(Page text)
▼▼▼
Thursday, December 22, 2011

Hmm, what an interesting point RICHARD DAWKINS

"Men on a lower level of understanding, when brought into contact with phenomena ofa higher order, instead of making efforts to understand them, to raise themselves up to the point of view from which they must look at the subject, judge it from their lower standpoint, and the less they understand what they are talking about, the more confidently and unhesitatingly they pass judgment on it. ...From the basement one cannot judge of the effect of the spire. But this is just what the learned critics of the day try to do. For they share the erroneous idea of the orthodox believers that they are in possession of certain infallible means for investigating a subject. They fancy if they apply their so-called scientific methods of criticism, there can be no doubt of the conclusion being correct. This testing the subject by the fancied infallible method of science is the principal obstacle to understanding the Christian religion...for so-called educated people."

- Leo Tolstoy, The Kingdom of God is Within You, 1893, p. 67, 71

The New Atheists: 118 years late to the game.

Further reading (from a communist, no less - recommended by the great Kenny Gradert).

PS: I've finished Islam Without Extremes by Mustafa Aykol, and hope to review it here soon. Now I'm working on this Tolstoy book. More insights as they come.
▲▲▲
(How to complete this task)
Answer these questions about the post on the New Atheists above.
(a) According to the quotation, what can one not judge from the basement?
(b) Which book is the quotation taken from, and what year is given for it?
(c) What is the title of the book the writer has finished and hopes to review?

(Material shown)
▼▼▼
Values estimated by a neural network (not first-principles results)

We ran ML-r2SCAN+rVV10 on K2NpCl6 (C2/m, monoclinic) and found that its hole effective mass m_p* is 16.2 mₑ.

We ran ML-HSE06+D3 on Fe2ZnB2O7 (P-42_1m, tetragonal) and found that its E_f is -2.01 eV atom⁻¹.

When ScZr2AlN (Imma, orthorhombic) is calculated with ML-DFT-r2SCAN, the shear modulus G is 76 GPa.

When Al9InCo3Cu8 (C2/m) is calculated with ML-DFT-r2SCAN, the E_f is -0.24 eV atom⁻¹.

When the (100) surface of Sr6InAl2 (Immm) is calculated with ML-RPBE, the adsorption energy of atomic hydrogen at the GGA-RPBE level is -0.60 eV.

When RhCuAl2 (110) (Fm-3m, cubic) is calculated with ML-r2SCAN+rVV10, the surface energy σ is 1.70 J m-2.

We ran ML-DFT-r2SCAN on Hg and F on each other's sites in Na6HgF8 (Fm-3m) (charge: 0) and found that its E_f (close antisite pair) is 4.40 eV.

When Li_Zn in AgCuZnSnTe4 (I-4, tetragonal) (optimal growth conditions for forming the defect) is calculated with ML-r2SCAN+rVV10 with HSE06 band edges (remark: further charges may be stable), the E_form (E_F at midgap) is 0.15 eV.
▲▲▲
(Answer box)
(a) The effect of the spire.
(b) The Kingdom of God is Within You by Leo Tolstoy, 1893.
(c) Islam Without Extremes.